If your life is anything like mine, you’re swamped right about now with holiday preparations and festivities. This week’s installment of Monday Miscellany, therefore, will be mercifully short.

An Introduction to Psych You Up. Literally.

Maria Konnikova is a woman after my own heart. At Scientific American she has just introduced her new column, Literally Psyched, a “journey of interdisciplinary exploration”:

Here, I propose to use literature and creative inspiration to explore concepts in the psychology of the mind and human thought. To create a place that will blend the world of fiction and non-fiction, that of the literary and the psychological, of artistic inspiration and scientific exploration. To use whatever inspires me—a book, a character, a line, a moment—as a window of insight into the human mind. For who are creative writers but individuals who have dedicated their life and art to observing and chronicling humans as a whole: their interactions, their dreams, their hopes, their disappointments, the full complexity of their internal life?
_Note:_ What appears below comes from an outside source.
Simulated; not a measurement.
{"formula": "Pd14GaAl", "space_group": "P4/mmm", "property": "optical response and colour of a metal", "method": {"name": "r²SCAN", "program": "dft", "known_error": "In our tests on 21 metals, its reflectance near 633 nm missed the measured one by 4 percentage points in the median, but by 19 to 28 in copper, TiN and AuAl₂, and in an earlier test by 38 in VN."}, "notes": ["The spectrum is that of independent particles, without local fields or spin–orbit coupling. The free electrons' damping isn't calculated, but taken as 0.1 eV. The transitions between bands are smeared by 0.1 eV, and their lifetimes, which would smooth peaks and dips, are left out.", "A reflectance is a flat surface's at normal incidence, and the colour is that of its mirror reflection in daylight. They and ε are means over polarisations. The film is free-standing and has that mean ε, and the sunlight is AM1.5G. The sphere is far smaller than the wavelength, and a value for a range is a mean over photon energy.", "The lowest plasmon is taken as the first energy at which ε₁ rises through zero with an ε₂ under 2, or under 5 if that zero is sharp."], "structure": {"cell": {"a": 5.552, "c": 7.647}, "sites": [["Pd", "1a", 0, 0, 0], ["Pd", "1c", 0.5, 0.5, 0], ["Pd", "2e", 0, 0.5, 0.5], ["Pd", "2f", 0, 0.5, 0], ["Pd", "8r", 0.2506, 0.2506, 0.2582], ["Ga", "1b", 0, 0, 0.5], ["Al", "1d", 0.5, 0.5, 0.5]], "relaxed_in": "r²SCAN", "starting_structure": "a calculated one from the Alexandria database"}, "values": {"unscreened_plasma_energy_of_free_electrons_eV": 4.91, "least_unscreened_plasma_energy_over_polarisations_eV": 4.5, "polarisation_of_plasmon_and_onset": "across c", "lowest_plasmon_eV": null, "interband_onset_eV": null, "reflectance_percent": {"450 nm": 60, "550 nm": 66, "633 nm": 69, "650 nm": 69}, "permittivity_at_633_nm": {"ε1": -14, "ε2": 20}, "interband_ε2": {"0.5 eV": 89, "0.75 eV": 62, "1 eV": 47, "1.25 eV": 36, "1.5 eV": 28, "2 eV": 19, "3 eV": 10, "5 eV": 5.2}, "plasmonic_quality_−ε1/ε2_at_633_nm": 0.69, "colour_CIELAB": {"L*": 85, "a*": 1, "b*": 5, "C*": 5}, "sunlight_absorbed_by_an_opaque_piece_percent": 30, "daylight_through_a_10_nm_film_percent": 25, "width_of_hyperbolic_range_eV": 0.0, "absorption_of_a_small_sphere_in_water_um2_per_um3": {"400 to 700 nm": 17, "700 to 1350 nm": 3.5}, "mean_interband_ε2_from_800_to_2500_nm": 49}, "ground_state": {"method": "r²SCAN", "program": "dft", "energy_above_hull_meV_per_atom": 16, "magnetic_order": "none"}, "notes_on_the_results": {"notes": ["The free electrons' plasma energy is 4.91 eV (5.1 across c and 4.5 along c). The plasmon is given for light polarised across c, where the crystal conducts best. That polarisation's ε₁ first rises through zero at 7.17 eV, but with an ε₂ of 2.7 that is too damped to count as a plasmon. With such a loss a zero counts only if its width is under a fifth of its energy, and this one's width is 4.51 eV. That polarisation has no plasmon up to 24 eV.", "For light polarised across c, the ε₂ of the transitions between bands is already over 1 at 0.3 eV, the lowest energy that is looked at, so no onset is given.", "At 633 nm, depending on the polarisation, it reflects 68% across c and 71% along c, a contrast of 3 points.", "The absorption of a small sphere of it in water has no strong, clear peak between 0.5 and 5 eV, but rises to 90 μm² per μm³ by 5 eV. The sphere's plasmon needs ε₁ near −3.5 and a small ε₂.", "From 7.18 eV to 7.24 eV, ε₁ is negative for one polarisation and positive for another. But to count as hyperbolic it has to be larger in size than ε₂ in both, and no such range is 0.05 eV wide. Within that stretch it comes nearest at 7.22 eV, where ε is 0.05 + 2.6i across c and −0.04 + 2.5i along c."]}, "run_times": {"this_property": ["r²SCAN single point with independent-particle optics (16 atoms, 256 k-points, 279 bands, k·p interpolation between the k-points): 8.9 min on 4 vCPUs (Intel Xeon)."]}}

And, as if her interdisciplinary approach to the areas in which literature (and other creative endeavors) and psychology intersect weren’t enough, she begins this introductory post with a personal story, a narrative anecdote from her own life that illustrates how she has become the person she is.

Literature, psychology, and life narrative all wrapped up together! This is good stuff. I think she’d probably be interested in Literature & Psychology.

Not Exactly Everyday Engineering: a Q&A with Brian Clegg

Publishers Weekly interviews Brian Clegg:

In his new book How to Build a Time Machine, Brian Clegg takes a “pop science” look at time travel, explaining quantum entanglement and superluminal speeds in terms that even a technophobe could understand. We asked Clegg about his book, some of his favorite time travel stories, and the most important scientific discovery of his lifetime.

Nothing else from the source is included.